* **Required action**:
The entries that follow include a run beginning at the line with "Calculations on CdHgZn2S4" and ending at the line with "With PBEsol, we"; restate that run word for word and leave the rest out.

* **Excerpted data**:
==*==

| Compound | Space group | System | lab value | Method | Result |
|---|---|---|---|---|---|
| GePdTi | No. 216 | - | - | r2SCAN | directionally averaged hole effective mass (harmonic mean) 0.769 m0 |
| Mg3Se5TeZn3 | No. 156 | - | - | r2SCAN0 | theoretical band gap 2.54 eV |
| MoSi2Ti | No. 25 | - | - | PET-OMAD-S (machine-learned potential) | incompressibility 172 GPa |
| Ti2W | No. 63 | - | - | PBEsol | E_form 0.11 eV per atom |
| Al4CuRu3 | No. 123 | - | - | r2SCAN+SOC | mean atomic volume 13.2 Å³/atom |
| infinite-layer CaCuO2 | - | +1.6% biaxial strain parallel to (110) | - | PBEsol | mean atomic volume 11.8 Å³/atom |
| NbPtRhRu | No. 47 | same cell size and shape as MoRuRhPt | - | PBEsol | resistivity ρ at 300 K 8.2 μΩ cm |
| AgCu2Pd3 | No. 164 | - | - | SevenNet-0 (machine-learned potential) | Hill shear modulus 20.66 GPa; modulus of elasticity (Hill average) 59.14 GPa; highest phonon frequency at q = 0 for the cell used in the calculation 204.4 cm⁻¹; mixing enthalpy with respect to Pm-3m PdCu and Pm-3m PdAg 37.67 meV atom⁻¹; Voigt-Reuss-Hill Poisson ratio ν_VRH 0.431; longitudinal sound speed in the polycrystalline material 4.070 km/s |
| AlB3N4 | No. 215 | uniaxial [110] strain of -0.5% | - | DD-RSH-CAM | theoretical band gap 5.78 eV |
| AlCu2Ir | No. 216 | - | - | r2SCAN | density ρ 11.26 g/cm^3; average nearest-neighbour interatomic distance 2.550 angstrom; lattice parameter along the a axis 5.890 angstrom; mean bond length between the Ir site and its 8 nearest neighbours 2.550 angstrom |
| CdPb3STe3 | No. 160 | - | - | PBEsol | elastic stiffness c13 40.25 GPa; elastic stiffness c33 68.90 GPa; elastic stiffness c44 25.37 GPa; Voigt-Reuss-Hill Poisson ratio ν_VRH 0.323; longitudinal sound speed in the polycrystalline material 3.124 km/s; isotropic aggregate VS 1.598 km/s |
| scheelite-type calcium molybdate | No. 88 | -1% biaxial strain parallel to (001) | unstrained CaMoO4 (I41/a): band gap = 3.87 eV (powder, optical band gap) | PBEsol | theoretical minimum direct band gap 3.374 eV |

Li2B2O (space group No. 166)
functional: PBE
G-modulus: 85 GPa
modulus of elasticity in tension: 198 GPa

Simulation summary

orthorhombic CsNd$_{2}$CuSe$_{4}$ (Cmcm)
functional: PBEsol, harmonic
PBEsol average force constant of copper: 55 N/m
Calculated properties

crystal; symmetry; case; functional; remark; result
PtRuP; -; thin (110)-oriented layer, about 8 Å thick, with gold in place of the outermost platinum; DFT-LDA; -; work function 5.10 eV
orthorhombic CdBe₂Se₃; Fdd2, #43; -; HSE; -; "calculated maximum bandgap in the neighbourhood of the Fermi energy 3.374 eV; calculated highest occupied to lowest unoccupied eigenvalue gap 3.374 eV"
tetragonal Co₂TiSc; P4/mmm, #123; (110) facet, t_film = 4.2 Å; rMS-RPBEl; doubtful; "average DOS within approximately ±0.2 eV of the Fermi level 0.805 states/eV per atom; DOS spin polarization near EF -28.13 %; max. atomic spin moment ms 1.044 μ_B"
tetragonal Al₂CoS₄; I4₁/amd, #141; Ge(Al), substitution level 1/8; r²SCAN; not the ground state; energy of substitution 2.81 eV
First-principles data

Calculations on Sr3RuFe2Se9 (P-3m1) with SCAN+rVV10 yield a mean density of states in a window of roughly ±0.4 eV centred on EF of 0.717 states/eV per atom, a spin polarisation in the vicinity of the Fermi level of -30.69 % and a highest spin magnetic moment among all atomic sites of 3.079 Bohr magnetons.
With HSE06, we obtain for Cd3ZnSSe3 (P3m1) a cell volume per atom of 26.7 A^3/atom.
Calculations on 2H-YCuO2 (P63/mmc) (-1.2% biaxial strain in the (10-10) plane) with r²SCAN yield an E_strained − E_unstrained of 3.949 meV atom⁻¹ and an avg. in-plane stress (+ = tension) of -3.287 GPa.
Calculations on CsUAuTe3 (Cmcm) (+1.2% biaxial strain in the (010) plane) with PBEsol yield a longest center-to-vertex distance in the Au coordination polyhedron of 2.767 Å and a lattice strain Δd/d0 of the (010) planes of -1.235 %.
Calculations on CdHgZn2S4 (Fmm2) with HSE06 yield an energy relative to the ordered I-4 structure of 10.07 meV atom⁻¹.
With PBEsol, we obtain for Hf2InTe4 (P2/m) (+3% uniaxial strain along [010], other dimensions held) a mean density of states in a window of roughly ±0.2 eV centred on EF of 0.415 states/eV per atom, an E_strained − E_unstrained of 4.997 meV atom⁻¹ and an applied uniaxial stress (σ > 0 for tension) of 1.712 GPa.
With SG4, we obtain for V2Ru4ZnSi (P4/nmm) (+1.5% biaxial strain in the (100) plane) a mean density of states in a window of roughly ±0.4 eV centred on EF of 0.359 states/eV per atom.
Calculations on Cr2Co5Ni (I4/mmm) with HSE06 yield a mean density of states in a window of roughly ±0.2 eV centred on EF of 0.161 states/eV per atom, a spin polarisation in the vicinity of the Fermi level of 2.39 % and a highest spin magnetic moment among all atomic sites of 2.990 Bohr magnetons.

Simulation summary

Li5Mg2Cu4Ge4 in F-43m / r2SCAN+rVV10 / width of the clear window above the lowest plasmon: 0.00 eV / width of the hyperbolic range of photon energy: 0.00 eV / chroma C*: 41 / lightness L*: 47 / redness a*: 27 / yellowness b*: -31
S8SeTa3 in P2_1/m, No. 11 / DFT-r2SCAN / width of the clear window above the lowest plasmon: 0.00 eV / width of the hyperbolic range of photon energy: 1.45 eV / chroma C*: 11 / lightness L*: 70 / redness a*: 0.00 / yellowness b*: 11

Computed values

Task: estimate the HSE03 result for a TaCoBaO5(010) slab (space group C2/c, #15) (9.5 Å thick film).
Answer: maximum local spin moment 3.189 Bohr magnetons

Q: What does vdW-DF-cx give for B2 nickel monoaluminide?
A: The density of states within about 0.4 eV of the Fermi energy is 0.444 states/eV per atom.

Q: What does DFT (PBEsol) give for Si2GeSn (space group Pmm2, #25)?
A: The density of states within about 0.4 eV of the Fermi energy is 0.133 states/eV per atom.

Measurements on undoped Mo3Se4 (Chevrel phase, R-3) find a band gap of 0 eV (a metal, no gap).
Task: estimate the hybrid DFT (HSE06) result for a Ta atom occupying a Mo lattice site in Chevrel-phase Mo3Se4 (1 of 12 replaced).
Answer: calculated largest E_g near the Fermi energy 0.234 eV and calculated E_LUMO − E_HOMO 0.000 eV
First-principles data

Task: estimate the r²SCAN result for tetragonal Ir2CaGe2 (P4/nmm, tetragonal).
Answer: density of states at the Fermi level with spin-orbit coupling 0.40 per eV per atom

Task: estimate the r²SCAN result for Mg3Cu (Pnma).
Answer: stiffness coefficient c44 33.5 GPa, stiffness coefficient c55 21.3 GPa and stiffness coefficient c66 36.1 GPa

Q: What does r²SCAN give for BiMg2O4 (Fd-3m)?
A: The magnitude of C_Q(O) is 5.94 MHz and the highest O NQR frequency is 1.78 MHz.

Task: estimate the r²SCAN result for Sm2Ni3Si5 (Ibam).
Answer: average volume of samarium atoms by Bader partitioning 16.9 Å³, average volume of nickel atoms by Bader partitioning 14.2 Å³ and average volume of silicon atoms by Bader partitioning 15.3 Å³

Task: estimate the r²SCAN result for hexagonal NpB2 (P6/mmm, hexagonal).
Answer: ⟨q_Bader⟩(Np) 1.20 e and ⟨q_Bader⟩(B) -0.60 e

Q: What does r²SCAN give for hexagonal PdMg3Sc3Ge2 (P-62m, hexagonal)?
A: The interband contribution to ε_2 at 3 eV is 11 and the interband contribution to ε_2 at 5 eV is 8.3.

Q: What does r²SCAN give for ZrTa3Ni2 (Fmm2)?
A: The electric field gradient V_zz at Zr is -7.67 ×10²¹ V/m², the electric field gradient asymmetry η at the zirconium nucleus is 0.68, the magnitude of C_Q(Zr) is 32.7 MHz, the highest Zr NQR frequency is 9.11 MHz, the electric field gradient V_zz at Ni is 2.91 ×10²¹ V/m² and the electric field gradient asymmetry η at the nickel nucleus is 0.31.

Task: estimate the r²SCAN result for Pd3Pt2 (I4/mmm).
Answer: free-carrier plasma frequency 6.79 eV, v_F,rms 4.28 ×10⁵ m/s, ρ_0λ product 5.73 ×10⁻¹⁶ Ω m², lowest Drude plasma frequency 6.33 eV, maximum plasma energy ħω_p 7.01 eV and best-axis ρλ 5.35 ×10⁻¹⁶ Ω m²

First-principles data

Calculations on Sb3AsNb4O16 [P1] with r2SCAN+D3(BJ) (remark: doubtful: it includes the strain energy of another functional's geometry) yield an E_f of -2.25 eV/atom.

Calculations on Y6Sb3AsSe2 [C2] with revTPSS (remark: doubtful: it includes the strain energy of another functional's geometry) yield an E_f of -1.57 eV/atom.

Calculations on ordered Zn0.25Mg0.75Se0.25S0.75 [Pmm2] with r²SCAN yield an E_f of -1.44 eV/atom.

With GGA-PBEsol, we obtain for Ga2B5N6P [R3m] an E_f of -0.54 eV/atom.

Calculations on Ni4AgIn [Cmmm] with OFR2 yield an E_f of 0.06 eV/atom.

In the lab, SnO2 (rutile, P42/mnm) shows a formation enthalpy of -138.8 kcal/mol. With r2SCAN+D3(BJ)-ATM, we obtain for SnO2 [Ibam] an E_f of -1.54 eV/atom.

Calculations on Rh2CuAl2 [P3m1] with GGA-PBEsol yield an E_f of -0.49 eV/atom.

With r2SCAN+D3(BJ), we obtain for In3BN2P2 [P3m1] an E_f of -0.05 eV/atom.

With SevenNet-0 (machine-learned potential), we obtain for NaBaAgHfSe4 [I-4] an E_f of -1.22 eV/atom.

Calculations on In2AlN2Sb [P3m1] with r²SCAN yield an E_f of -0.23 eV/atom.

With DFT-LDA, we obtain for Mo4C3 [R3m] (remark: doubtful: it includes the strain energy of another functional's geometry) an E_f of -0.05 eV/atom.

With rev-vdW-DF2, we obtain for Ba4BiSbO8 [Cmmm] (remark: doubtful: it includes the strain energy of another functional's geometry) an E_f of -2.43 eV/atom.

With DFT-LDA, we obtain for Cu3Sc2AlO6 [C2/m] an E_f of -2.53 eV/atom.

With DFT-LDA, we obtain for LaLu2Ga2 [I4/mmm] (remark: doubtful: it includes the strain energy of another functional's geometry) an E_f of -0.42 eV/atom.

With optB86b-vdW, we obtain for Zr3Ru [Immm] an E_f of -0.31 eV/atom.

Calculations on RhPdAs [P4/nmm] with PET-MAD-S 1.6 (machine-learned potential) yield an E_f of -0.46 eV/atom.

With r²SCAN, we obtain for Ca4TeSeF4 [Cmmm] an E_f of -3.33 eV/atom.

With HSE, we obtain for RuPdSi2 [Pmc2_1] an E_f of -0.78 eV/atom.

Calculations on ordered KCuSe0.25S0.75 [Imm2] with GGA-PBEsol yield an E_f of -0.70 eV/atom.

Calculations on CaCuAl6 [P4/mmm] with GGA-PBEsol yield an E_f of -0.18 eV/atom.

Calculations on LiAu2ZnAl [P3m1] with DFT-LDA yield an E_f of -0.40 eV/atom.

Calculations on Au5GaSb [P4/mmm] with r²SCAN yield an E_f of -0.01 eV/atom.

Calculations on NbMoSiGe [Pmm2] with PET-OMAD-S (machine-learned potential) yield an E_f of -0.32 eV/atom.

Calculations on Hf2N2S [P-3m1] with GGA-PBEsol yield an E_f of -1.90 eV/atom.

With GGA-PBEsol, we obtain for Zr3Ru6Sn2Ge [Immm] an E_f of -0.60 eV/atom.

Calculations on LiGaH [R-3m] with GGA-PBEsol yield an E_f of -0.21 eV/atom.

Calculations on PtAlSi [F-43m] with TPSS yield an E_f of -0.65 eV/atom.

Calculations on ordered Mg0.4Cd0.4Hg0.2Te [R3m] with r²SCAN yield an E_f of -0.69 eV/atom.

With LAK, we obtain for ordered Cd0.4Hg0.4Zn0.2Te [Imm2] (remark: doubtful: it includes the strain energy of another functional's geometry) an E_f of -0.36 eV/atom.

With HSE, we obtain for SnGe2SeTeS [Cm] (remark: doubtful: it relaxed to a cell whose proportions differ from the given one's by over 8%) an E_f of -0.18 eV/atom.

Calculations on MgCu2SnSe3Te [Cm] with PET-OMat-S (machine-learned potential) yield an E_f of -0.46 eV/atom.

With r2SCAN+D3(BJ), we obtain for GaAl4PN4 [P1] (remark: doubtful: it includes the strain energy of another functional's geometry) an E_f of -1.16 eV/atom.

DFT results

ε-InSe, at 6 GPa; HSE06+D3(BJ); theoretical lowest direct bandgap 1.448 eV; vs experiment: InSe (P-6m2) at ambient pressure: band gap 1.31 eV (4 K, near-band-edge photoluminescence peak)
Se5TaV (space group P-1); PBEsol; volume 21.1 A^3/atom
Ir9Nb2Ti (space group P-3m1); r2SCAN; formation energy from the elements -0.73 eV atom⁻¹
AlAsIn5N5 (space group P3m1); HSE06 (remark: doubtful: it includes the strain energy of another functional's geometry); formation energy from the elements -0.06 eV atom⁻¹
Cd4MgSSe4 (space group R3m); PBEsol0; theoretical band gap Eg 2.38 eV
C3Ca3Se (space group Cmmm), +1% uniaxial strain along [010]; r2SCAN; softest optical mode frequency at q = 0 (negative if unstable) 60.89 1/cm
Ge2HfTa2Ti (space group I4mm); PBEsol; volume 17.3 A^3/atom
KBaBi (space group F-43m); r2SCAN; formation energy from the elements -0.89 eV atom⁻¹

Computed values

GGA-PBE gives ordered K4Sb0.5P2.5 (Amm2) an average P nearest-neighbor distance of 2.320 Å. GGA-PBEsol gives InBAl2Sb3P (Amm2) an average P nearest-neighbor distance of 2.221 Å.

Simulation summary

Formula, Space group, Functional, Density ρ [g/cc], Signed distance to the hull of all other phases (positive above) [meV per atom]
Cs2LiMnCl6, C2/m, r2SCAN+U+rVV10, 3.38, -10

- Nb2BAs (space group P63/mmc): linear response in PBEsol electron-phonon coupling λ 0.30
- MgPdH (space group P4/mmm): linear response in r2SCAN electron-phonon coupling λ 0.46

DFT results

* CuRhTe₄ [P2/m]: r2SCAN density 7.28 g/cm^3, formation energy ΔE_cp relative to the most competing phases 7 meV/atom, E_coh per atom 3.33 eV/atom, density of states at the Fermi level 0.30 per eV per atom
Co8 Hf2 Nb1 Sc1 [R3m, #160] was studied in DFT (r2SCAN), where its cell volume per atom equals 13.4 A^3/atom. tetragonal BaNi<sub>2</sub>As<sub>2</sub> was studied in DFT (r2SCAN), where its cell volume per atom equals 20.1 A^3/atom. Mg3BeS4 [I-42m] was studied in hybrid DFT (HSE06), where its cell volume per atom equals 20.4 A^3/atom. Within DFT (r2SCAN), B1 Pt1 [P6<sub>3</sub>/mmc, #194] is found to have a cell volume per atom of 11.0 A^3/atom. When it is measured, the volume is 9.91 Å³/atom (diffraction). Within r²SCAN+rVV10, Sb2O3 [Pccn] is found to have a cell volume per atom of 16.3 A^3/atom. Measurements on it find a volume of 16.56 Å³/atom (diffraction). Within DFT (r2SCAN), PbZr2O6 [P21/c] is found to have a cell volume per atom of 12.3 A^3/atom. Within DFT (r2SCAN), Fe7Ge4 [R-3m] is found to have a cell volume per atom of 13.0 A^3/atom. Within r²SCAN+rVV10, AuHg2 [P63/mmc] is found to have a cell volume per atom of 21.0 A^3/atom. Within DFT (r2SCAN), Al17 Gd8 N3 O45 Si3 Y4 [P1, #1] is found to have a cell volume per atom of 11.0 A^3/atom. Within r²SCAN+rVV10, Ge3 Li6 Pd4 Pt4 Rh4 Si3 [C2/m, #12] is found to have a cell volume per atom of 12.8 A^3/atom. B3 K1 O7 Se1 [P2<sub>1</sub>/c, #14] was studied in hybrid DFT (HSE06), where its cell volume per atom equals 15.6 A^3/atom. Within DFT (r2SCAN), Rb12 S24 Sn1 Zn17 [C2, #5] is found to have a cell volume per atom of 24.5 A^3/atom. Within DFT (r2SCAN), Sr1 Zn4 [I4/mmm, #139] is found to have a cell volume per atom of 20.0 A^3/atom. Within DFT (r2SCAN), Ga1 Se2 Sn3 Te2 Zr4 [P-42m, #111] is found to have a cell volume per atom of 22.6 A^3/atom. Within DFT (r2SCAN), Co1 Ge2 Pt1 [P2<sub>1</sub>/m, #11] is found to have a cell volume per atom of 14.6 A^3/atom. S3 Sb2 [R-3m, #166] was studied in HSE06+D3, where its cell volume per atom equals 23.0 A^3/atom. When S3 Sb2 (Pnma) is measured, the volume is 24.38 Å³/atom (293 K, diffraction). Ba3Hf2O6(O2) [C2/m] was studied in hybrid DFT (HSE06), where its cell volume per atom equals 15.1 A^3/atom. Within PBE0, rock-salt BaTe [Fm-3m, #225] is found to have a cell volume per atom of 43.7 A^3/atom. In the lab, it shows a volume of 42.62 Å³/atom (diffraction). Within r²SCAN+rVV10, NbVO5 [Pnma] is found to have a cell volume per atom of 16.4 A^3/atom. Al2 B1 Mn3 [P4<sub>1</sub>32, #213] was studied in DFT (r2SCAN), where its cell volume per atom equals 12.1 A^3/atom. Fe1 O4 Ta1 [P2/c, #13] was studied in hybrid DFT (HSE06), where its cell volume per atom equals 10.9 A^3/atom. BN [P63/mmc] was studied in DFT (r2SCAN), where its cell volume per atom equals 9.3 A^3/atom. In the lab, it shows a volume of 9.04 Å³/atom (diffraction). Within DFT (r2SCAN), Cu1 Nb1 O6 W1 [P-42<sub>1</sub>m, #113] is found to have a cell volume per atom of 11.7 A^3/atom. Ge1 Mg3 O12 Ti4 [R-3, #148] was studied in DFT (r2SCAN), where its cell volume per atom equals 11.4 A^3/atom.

==*==

* **Task output**:
Calculations on CdHgZn2S4 (Fmm2) with HSE06 yield an energy relative to the ordered I-4 structure of 10.07 meV atom⁻¹.
With PBEsol, we obtain for Hf2InTe4 (P2/m) (+3% uniaxial strain along [010], other dimensions held) a mean density of states in a window of roughly ±0.2 eV centred on EF of 0.415 states/eV per atom, an E_strained − E_unstrained of 4.997 meV atom⁻¹ and an applied uniaxial stress (σ > 0 for tension) of 1.712 GPa.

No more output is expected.